Nigeria is not collapsing; it is confronting long-avoided economic realities. The current hardship, though undeniable, reflects a deliberate process of correcting structural imbalances that have persisted for years. Distress is evident, but it must not be mistaken for systemic failure.

Countries in true economic collapse do not unify exchange rates, rebuild external reserves, regain access to international capital markets, or improve fiscal performance.

Nigeria, despite significant pressures, is making measurable progress across these indicators.

Ending a Distorted Economic Order

For years, Nigeria operated under an economic framework that projected stability while masking deep inefficiencies.

Artificially suppressed fuel prices, multiple exchange rate windows, and expansionary fiscal practices incentivized arbitrage over productivity.

These distortions disproportionately benefited a narrow segment of the population while imposing hidden costs on the broader economy.

Their removal has revealed the true cost structure of the system. While this transition has triggered inflationary pressures, it has also restored policy transparency and enhanced the credibility of economic management.

Strengthening the Fiscal Base

Recent fiscal data indicates a strengthening foundation. Distributable revenues to the Federation Account have risen by over 40 percent following subsidy removal, reflecting improved remittance discipline and reduced leakages.

Nigeria’s public debt remains below 30 percent of GDP, a relatively moderate level compared to peer emerging markets, according to the International Monetary Fund. Meanwhile, external reserves have surpassed $40 billion, based on figures from the Central Bank of Nigeria.

At the subnational level, increased fiscal inflows are enabling more consistent salary payments, with some states introducing inflation adjustments, an indication of gradually expanding fiscal space.

Inflation: A Transitional Challenge

Inflation remains the most immediate and visible consequence of ongoing reforms. It is being driven by exchange rate adjustments, energy price corrections, and longstanding supply-side constraints.

Global experience suggests that such inflationary spikes are often temporary when reforms are sustained. The greater risk lies not in reform itself, but in policy inconsistency or reversal.

Interpreting the Present Moment

Public frustration is both expected and understandable. Nigerians are justified in demanding tangible improvements in living standards. However, it is important to distinguish between short-term hardship and systemic collapse.

Nigeria’s institutional framework remains intact, fiscal capacity is improving, and macroeconomic reforms are actively progressing. This phase represents adjustment, not disintegration.

From Stabilisation to Impact

The next phase of reform must translate macroeconomic gains into measurable improvements in citizens’ welfare.

Strategic investments in healthcare, education, and targeted social protection will be essential to sustaining public confidence.

Ultimately, the credibility of these reforms will be judged not by policy intent, but by their impact on everyday life.

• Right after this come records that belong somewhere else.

hexagonal Hg<sub>2</sub>SSe (#186); PET-OMAD-S (machine-learned potential); volume per atom: 27 Å^3/atom
double perovskite La<sub>2</sub>MgGeO<sub>6</sub>; MS-PBEl; volume per atom: 12 Å^3/atom
tetragonal FePb<sub>2</sub>O<sub>2</sub>F<sub>2</sub> (#139); WC; D(E) averaged from about 0.2 eV below to about 0.2 eV above E<sub>F</sub>: 0.308 states/eV per atom; spin polarization around the Fermi energy: -76.10 %; largest local spin magnetic moment μ<sub>spin</sub>: 3.035 μB
cubic GaRe<sub>3</sub> (#225), at the lattice parameters of Mn<sub>3</sub>Ga; HISS (remark: without LO-TO splitting); maximum zone-center phonon frequency (no LO-TO splitting): 143 cm-1
tetragonal GeSi<sub>2</sub> (#141); WC (remark: doubtful: it includes the strain energy of another functional's geometry); E<sub>f</sub>: 0.0 eV per atom
orthorhombic ZnHg<sub>3</sub>S<sub>2</sub>Te<sub>2</sub> (#25); GGA-PBEsol; shear modulus (VRH average): 16.02 GPa; VRH Young's modulus: 43.61 GPa; VRH Poisson's ratio: 0.361; polycrystalline longitudinal sound velocity: 3.175 km s⁻¹; transverse sound velocity v<sub>t</sub> of the polycrystalline aggregate: 1.480 km s⁻¹; elastic Debye temperature θ<sub>D</sub>: 163.4 K
RbCl2 (C2/m), on the lattice of CsCl2; BEEF-vdW (remark: without LO-TO splitting); maximum zone-center phonon frequency (no LO-TO splitting): 334 cm-1
monoclinic CuIr<sub>2</sub>Ba (#8); GGA-PBEsol; D(E) averaged from about 0.4 eV below to about 0.4 eV above E<sub>F</sub>: 0.835 states/eV per atom
monoclinic HgCdMgSe<sub>3</sub> (#8); GGA-PBEsol; hole eff. mass (directional harmonic avg.): 0.190 mₑ; shear modulus (VRH average): 14.71 GPa; VRH Young's modulus: 40.18 GPa; VRH Poisson's ratio: 0.366; polycrystalline longitudinal sound velocity: 3.476 km s⁻¹
WV2TaC4 (R3m); PBEsol+DMFT; largest local d moment surviving at long times in the paramagnet: 0.143 μB; largest instantaneous d-electron local moment: 1.753 μB; mass enhancement factor: 1.140
tetragonal AuPdZr<sub>4</sub> (#123); HSE; volume per atom: 21 Å^3/atom
triclinic PbCuAsO<sub>4</sub> (#2); DD-r²SCANH; theoretical E<sub>g</sub> (direct): 4.218 eV
rhombohedral ScCsSe<sub>2</sub> (#160); N12; E<sub>f</sub>: -1.4 eV per atom
trigonal CoFe<sub>2</sub> (#164), (0001) plane strained biaxially by -1.5%; HSE; D(E) averaged from about 0.2 eV below to about 0.2 eV above E<sub>F</sub>: 0.251 states/eV per atom; spin polarization around the Fermi energy: -18.25 %; largest local spin magnetic moment μ<sub>spin</sub>: 3.173 μB; E(ε) − E(0): 5.773 meV per atom; direction-averaged in-plane stress σ<sub>ip</sub> (positive for tension): -5.477 GPa
rhombohedral Bi<sub>2</sub>Au<sub>3</sub>NaKCs (#160); TASK (remark: doubtful); hole eff. mass (directional harmonic avg.): 0.381 mₑ
monoclinic ScIn<sub>2</sub>BiTe<sub>6</sub> (#8); HSE06+D3(BJ); electron effective mass m*: 0.20 mₑ
cubic Rh<sub>4</sub>YCa (#216); r²SCAN; D(E) averaged from about 0.4 eV below to about 0.4 eV above E<sub>F</sub>: 0.790 states/eV per atom; highest Γ-point phonon frequency of the simulation cell: 262.0 cm-1
cubic Rb<sub>2</sub>SeI<sub>6</sub> (#225); HSE; density ρ: 4.348 g/cc; mean distance to the closest neighbouring atom: 3.081 Å; unit cell dimension a: 11.56 Å; mean first-shell distance at the I site: 2.794 Å
V5Ga (Cmmm); optB88-vdW; volume per atom: 13 Å^3/atom
zincblende cadmium sulfide; DFT-LDA; volume per atom: 24 Å^3/atom [experiment: volume 24.81 Å³/atom (diffraction)]
D019 GaFe<sub>3</sub>, (10-10) plane strained biaxially by -1.6%; GGA-PBEsol; volume per atom: 11 Å^3/atom [experiment: unstrained GaFe3 (Pm-3m): volume 12.45 Å³/atom (diffraction)]
tetragonal GaIrMn (#107); PET-OMat-S (machine-learned potential) (remark: not the ground state); E<sub>f</sub>: -0.2 eV per atom
trigonal Zn<sub>3</sub>CdMg<sub>2</sub>O<sub>6</sub> (#156); GGA-PBEsol; hole eff. mass (directional harmonic avg.): 1.125 mₑ; shear modulus (VRH average): 72.30 GPa; VRH Young's modulus: 189.7 GPa; elastic stiffness coefficient c<sub>11</sub>: 274.0 GPa; elastic stiffness coefficient c<sub>12</sub>: 118.1 GPa
ZrAuCd4 (P6/mmm); HSE; volume per atom: 21 Å^3/atom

Simulation summary

PBEsol on r²SCAN geometries gives Si on As's site at the antiphase boundary on (110) in AlAs in F-43m (after sliding sideways from the ideal structure, charge -1) (remark: not checked against measurements; the reference site may not be converged) a segregation energy (on the site nearest the fault plane, negative if bound) of -0.522 eV.

r²SCAN-D4//ωB97X-D3(BJ) predicts that the gas-phase protolysis ZrCl4 + HCOOH → Zr(HCOO)Cl3 + HCl (remark: the same calculation in ωB97M-V missed its lab check on transition metals' reaction enthalpies) has a reaction enthalpy at 298 K of 1.2 kJ/mol.

ωB97M-V//ωB97X-D3(BJ) gives the gas-phase ion-pair formation e⁻ + Al(NMe2) → Al⁺ + NMe2⁻ + e⁻ (remark: not checked against measurements) a thermochemical threshold energy at 0 K of 8.99 eV.

r²SCAN ΔSCF on HSE06 geometries predicts that an O atom (bonded to 2 Si at 1.63 to 1.67 Å with an angle of 135°; 3.5 Å from the defect's centre; 0.9 Å into the amorphous SiO2 from the Si/SiO2 interface at the channel's lower face) at a Si dangling bond (backed by three Si) (charge 0; spin moment 1 μB; 0.7 Å into the Si from the Si/SiO2 interface at the channel's lower face) in a stack of La-doped HfO2/SiO2 on Si(001) (remark: atoms' shifts narrowly missed their lab check; one small model of the interface; the mean of any spin-split line) has a core-level O 1s binding-energy shift (relative to the mean line inside the amorphous SiO2 on the channel's upper face without the defect) of -0.89 eV.

PBE0-D3(BJ)//ωB97X-D3(BJ) predicts that gaseous NiBr (name: nickel monobromide) (remark: not checked against measurements; the double hybrid and the other functionals disagree; a ground state's spin is unsure; not a one-electron transition, so may not be a spectrum's first strong band) has an anion vertical detachment energy of 1.64 eV.

one-shot HSE06 on r²SCAN+rVV10 orbitals and geometries predicts that a free-standing (110) film of 6 cation layers cut from tetragonal (P42/nmc) HfO2 (indexed on a 3.6 × 3.6 × 5.2 Å cell, with 2 × (O replaced by NH) on each face per 26 Å² cell) (remark: this method missed its lab check; it may have no barrier to the lower form; sensitive to the arrangement of H; only metastable; the k-mesh can miss a band edge) has an ionisation energy (from the bulk band edge, mean of both faces) of 7.26 eV.

r²SCAN predicts that Si dangling-bond defect backed by Ge, O and Si, one each, near the interface of HfO2/SiO2 on Si0.75Ge0.25(001) strained to Si (0.6 Å into the Si0.75Ge0.25 from interface 1, the upper (001) face of Si0.75Ge0.25 against SiO2, total charge -1, reaction: Si-H + H in a bond of the channel → bare Si + H2) (remark: one path at one site in one model; the bonds that change differ from those named; an end point may not be fully relaxed; the path dips below its end; the same calculation in HSE06 missed its lab check) has a reaction energy (final less initial state) of -0.99 eV.

r²SCAN gives BaTiO3 in P4mm, tetragonal (tetragonal perovskite structure, in tension along [100], other stresses relaxed) (remark: in r2SCAN the structure is unstable, or nearly so, even before it's strained) a strain energy (at 15% tensile strain) of 136.3 meV/atom, a strain energy (at 17.5% tensile strain) of 173.6 meV/atom, a strain energy (at 20% tensile strain) of 212.2 meV/atom, a strain energy (at 22.5% tensile strain) of 251.6 meV/atom, a strain energy (at 25% tensile strain) of 291.3 meV/atom and a strain energy (at 27.5% tensile strain) of 330.8 meV/atom.

r²SCAN+rVV10 predicts that (diethylamino)trimethylsilane adsorbed on clean Cu(111) (0.88 nm² supercell) has a molecular adsorption energy (negative if bound) of -0.90 eV.

CCSD(T)//PBE0-D3(BJ) predicts that the gas-phase reaction WOCl4(py) → WOCl4 + pyridine (py: pyridine) has a bond dissociation enthalpy at 298 K of 104.2 kJ/mol.

scalar-relativistic CCSD(T) predicts that an isolated system of one neutral potassium atom and one neutral gallium atom (lowest state found, head-on (180° c.m. scattering), c.m. energies) (remark: not checked against measurements) has a distance of closest approach (at 1000 eV) of 0.519 Å and a distance of closest approach (at 3000 eV) of 0.347 Å.

r²SCAN gives ZrO2 in the antipolar Pbca structure with a cation-site Ce doping level of 12.5% (cell and ions relaxed to zero stress, single Zr28Ce4O64 SQS cell) a shortest edge of the pseudocubic cell of 5.103 Å, a middle edge of the pseudocubic cell of 5.151 Å and a longest edge of the pseudocubic cell of 5.305 Å.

Conclusion: The Imperative of Consistency

Nigeria has long recognised its economic challenges; what has often been lacking is sustained policy execution. The greatest threat at this juncture is not reform fatigue, but reform reversal.

Abandoning the current course would erode credibility, deter investment, and reintroduce the very distortions that hindered growth.

This moment demands patience, discipline, and resolve. Nigeria is not collapsing, it is undertaking a necessary correction and laying the foundation for a more resilient economic future.

Tanimu Yakubu is DG, Budget Office of the Federation.